My view is the ideal iteration for a data warehouse design sprint should be 1-3 weeks that combine Agile Dimensional Modeling, ETL, BI Prototyping and finally Review and Release. But release of what? I admitted earlier that I have had some trouble fully embracing the Agile mindset. As a database guy, I love a well-designed schema. It’s SO easy for me to get caught up in the “Agile Dimensional Modeling” step and lose track of the rest.
My first answer to Kristin’s question was that the “working software” we deliver at the end of the sprint is a star schema. Even as I said this I knew I’d gone wrong. Is a star schema “working software?” Does it deliver value to the business? No.

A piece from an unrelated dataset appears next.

Computed values

When one impact of a neutral 8 eV He atom on clean W(100) surface (target at 0 K, bombarded at normal incidence, line of incidence 1.81 and 1.89 Å from two W atoms in the top surface plane, depth zero at the highest host atom, negative on the vacuum side) is calculated with r2SCAN molecular dynamics (remark: one trajectory, not a mean), the change in potential energy ΔU at t = 0.7 fs is 0.06 eV, the change in potential energy ΔU at t = 4 fs is 0.19 eV, the change in potential energy ΔU at t = 7.4 fs is 0.51 eV, the change in potential energy ΔU at t = 10.8 fs is 1.20 eV, the change in potential energy ΔU at t = 14.6 fs is 2.72 eV and the change in potential energy ΔU at t = 19.1 fs is 4.77 eV.
When the recoil ejection of Si(NH2) from the surface of Si(100)-(2×1), with one NH2 and one H on each dimer, and every NH2 on the same side of the row (one run with Si(NH<sub>2</sub>) recoiling as a unit at an initial 8.5 eV along the outward normal, bound to the surface by 3 Si–Si bonds, its Si starting 2.25 Å below the uppermost atom, 1.18 nm² supercell at 0 K) is calculated with r2SCAN molecular dynamics, the change in potential energy ΔU at t = 8.71 fs is 0.98 eV, the change in potential energy ΔU at t = 17.71 fs is 2.78 eV, the change in potential energy ΔU at t = 29.71 fs is 4.76 eV, the change in potential energy ΔU at t = 44.71 fs is 5.53 eV, the change in potential energy ΔU at t = 62.31 fs is 5.59 eV and the change in potential energy ΔU at t = 82.21 fs is 6.12 eV.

It’s a part, but not the whole of what we aim to deliver. The true goal of an Agile DW sprint should be to deliver to the business the ability to answer a question. Ideally we give them a way to answer a question that they couldn’t even ask before. In my world that means we create a star schema focused on one (and ONLY one) business event, an ETL (Extract Transform and Load) process to load data and visual analytics (with Tableau) to understand data.
(Note: as we move forward in our dw design we can begin to answer questions that cross lines of business and/or involve multiple business events.)
As we learn to embrace Agile methodologies in our data warehouse designs, we must constantly remind ourselves that people don’t care about the schema. People care about the questions they can ask of the data and the answers they can get.
It’s our job to make that happen.